As a trustee of Comic Relief, I suppose I have an advantage in that I know Richard Curtis, but in truth, not very well, which allows me to write without any hidden agenda. (I’m not sure the same can be said of Mr Pollard.) Our trustee meetings are extremely well governed, objective and highly professional. They’re run by an outstanding chairman — not by Richard — and I’ve not once encountered anything approaching a political agenda. Your best writers write, they don’t rant. Double helpings of Rod next week please.
Jim Hytner
Coleshill, Bucks
Post-normal
Sir: There is an amusing coincidence about James Delingpole’s article (‘You know it makes sense’, 20 February) on the iniquities of post-normal science as the source of global-warming science. Just as he was preparing his piece in which I am identified as the evil genius who invented the doctrine, I was posting an essay on a prominent sceptical blogsite, www.wattsupwiththat.com. There I congratulated the critics of AGW as a new ‘extended peer community’, bringing real quality control to the climate debate in this post-normal situation.
Copied to other sites, and followed by a short piece in the Guardian (online), this essay attracted over 500 comments, fairly evenly split. Incidentally, although this sort of thing really shouldn’t matter any more, I should say that I had settled my views on Marxism a couple of decades before embarking on post-normal science.
Jerome R. Ravetz
Oxford
Sides of the rainbow
Sir: In his article pouring scorn on the various ‘colour revolutions’ across Eastern Europe (‘The end of the rainbow’, 12 February), John Laughland appears to have totally missed the point of Ukraine’s Orange Revolution. The Orange Revolution was not about putting a particular leader into power, it was about ensuring that Ukraine embraced some basic democratic standards and did not slide into the state authoritarianism of Putin’s Russia.
Ukraine now has a vigorous (if fractious) democracy, a lively free press that takes a keen interest in what its political leaders are up to, and has just fought a closely contested election that, according to most observers, was conducted fairly. That is not a defeat for the Orange Revolution — it is a success.
John Bourn
Gateshead
Classically trained
Sir: Philip Hensher (Books, 6 February) rightly draws attention to the impossibility of writing about classical music for a generation largely unable to read music, and lacking any education in the subject. He does not seem to have considered any possible solution to this problem.

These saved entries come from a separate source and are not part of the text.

With PBEsol, we obtain for a freestanding sheet of cadmium fluoride (CdF2) (remark: without LO-TO splitting) a top zone-centre optical mode of 316 cm-1.
With LDA, we obtain for Ag3In4 [I4/mmm] ((001) in-plane biaxial strain of -1.5%) a relative change in the (001) interplanar spacing of 1.702 %.
Calculations on magnesium bismuthide (Mg3Bi2) [P-3m1] (keeping the Mg3Sb2 lattice) with r²SCAN yield a minimum optical phonon frequency ω_min at the Γ point (imaginary modes negative) of 61.94 cm-1.
With r²SCAN, we obtain for WSnS4 [Imma] a calculated E_g of 0.00 eV.
With PBE, we obtain for SnPb3 [Fm-3m] (keeping the ZnPb3 lattice) a near-Fermi-level density of states (DOS, window half-width ≈ 0.2 eV) of 0.563 states/eV per atom.
Calculations on ordered NaAuTe0.5Se0.5 [P4mm] (pressure: 1.5 GPa) with LDA yield an average volume per atom of 21.1 Å3/atom.
With CHGNet 0.3.0+D3(BJ) (machine-learned potential), we obtain for LaSb5O12 [R-3m] (+2.4% biaxial strain in the (0001) plane) an average volume per atom of 14.4 Å3/atom. In the lab, unstrained LaSb5O12 (R-3m) shows a volume of 13.96 Å³/atom (293 K, diffraction).
With r2SCAN+D3(BJ), we obtain for ordered Ge0.875Si0.125 [Amm2] an enthalpy of formation of 0.01 eV/atom.
With r2SCAN+D3(BJ)-ATM, we obtain for scandium aluminate (ScAlO3) [R3c] a direction-averaged hole mass m_h (harmonic mean) of 1.109 m_e, a Voigt–Reuss–Hill shear modulus of 111.4 GPa, a Hill-averaged Young's modulus of 281.4 GPa, an elastic stiffness constant C11 of 408.8 GPa and an elastic stiffness constant C12 of 185.2 GPa. In the lab, ScAlO3 (perovskite, Pnma) shows a shear modulus of 140 GPa (isotropic aggregate).
With PBEsol, we obtain for BaSrTiSnO6 [F-43m] a B_0 of 167 GPa.
With GFN1-xTB (tight binding), we obtain for Ag3CuCl4 [R-3m] an electron effective mass of 0.63 m_e.
With HSEsol, we obtain for TiSi2O6 [C2] (+1.6% biaxial strain in the (001) plane) a calculated minimum direct band gap of 6.026 eV.
With PBEsol, we obtain for ZrSnO4 [Cmmm] an electron effective mass of 0.37 m_e.
Calculations on Ti2W5 [Fmmm] with EAM (force field) yield a Voigt–Reuss–Hill shear modulus of 106.8 GPa and a Hill-averaged Young's modulus of 276.2 GPa.
With HSE06, we obtain for wurtzite cadmium sulfide ((0001) plane strained biaxially by +1.5%, remaining dimensions unchanged) a calculated minimum direct band gap of 2.067 eV. Experimentally, unstrained CdS (P63mc) has a band gap of 2.5 eV.
Calculations on TiMo2ReS8 [Pmm2] ((010) in-plane biaxial strain of +0.5%) with PBE+D3(BJ) yield a near-Fermi-level density of states (DOS, window half-width ≈ 0.4 eV) of 0.440 states/eV per atom, an elastic strain energy of 0.560 meV per atom and an average of the two in-plane principal stresses (tension taken as positive) of 1.150 GPa.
Formula; Space group; Case; Theory; Remark; ²⁹Si a_iso [MHz]; Anisotropic part b of the silicon-29 hyperfine interaction (where A∥ = a + 2b) [MHz]
3C-CSi; F-43m; vacancy–vacancy complex (V_C–V_Si), 3C polytype, charge -1, spin 1/2, about Cs symmetry, nucleus: Si with 4 C at 1.88 to 1.89 Å, 4.63 Å from the atom with the most spin, mean of 2 alike; PBEsol on HSE06 geometries; the isotropic part lacks core polarization; -5.62; -1.11
diamond cubic Si; -; Ti interstitial defect (Ti_i), charge +2, spin 1, about C3v symmetry, nucleus: Si with 4 Si at 2.34 to 2.42 Å and 1 Ti at 2.51 Å, 2.51 Å from the atom with the most spin; r2SCAN on HSE06 geometries; the isotropic part lacks core polarization; 9.54; 0.29
beta-N4Si3; -; O–O complex (O_N–O_i), charge 0, spin 1/2, on the N site with 3 Si at a mean 1.73 Å, about Cs symmetry, nucleus: Si with 4 N at 1.73 to 1.77 Å, 2.49 Å from the atom with the most spin; DFT-HSE06; the isotropic part lacks core polarization; -2.60; -0.58
zinc-blende GeSi; F-43m; vacancy–F complex (V_Ge–F_i), an ordered alloy, charge -1, spin 1, about Cs symmetry, nucleus: Si with 4 Ge at 2.40 to 2.42 Å, 2.42 Å from the atom with the most spin, mean of 2 alike, the higher in isotropic coupling's size of 2 such; r2SCAN on HSE06 geometries; the isotropic part lacks core polarization; -14.4; -2.67
low quartz (O2Si); -; N interstitial defect (N_i), charge 0, spin 1/2, about C1 symmetry, nucleus: Si with 4 O at 1.61 to 1.62 Å, 2.74 Å from the atom with the most spin; r2SCAN on HSE06 geometries; the isotropic part lacks core polarization; 0.45; -0.53
orthorhombic N2OSi2; Cmc2_1; vacancy on the Si sublattice (V_Si), charge +1, spin 1/2, about C1 symmetry, nucleus: Si with 1 O at 1.62 Å and 3 N at 1.71 to 1.74 Å, 3.49 Å from the atom with the most spin; r2SCAN on HSE06 geometries; "the state is in doubt; the isotropic part lacks core polarization"; 9.39; -0.33
monoclinic HfO2; -; Si atom occupying a Hf lattice site (Si_Hf), charge +1, spin 1/2, about C1 symmetry, nucleus: Si with 5 O at 1.71 to 1.88 Å, part of the defect, 2.76 Å from the atom with the most spin; DFT-HSE06; the isotropic part lacks core polarization; 15.9; -0.49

Surely there is a need, and a large potential market, for an educational series of recordings, starting from very basic first principles and progressing to more advanced examples and analyses. Has anything similar been attempted since Britten’s ever-popular Young Person’s Guide?
Classical music must not be allowed to die because of the rather snobbish assumption that it can only be appreciated by those who have been fortunate enough to have learned to read music and play an instrument at school. I see that even Radio 3 is losing heart, and has just featured ‘Bebop’ as its Composer of the Week.
Michael Bartlett
By email
Mutual content
Sir: I am infuriated that Dominic Prince has let the cat out of the bag concerning NFU (‘Mutual Satisfaction’, 13 February). I too have enjoyed the intelligent human contact, the amazing premiums, and the efficient service from both Wareham and Wimborne branches of NFU Mutual. I was trying to keep this to myself, as to tell the world will surely spoil this beacon of old-fashioned values.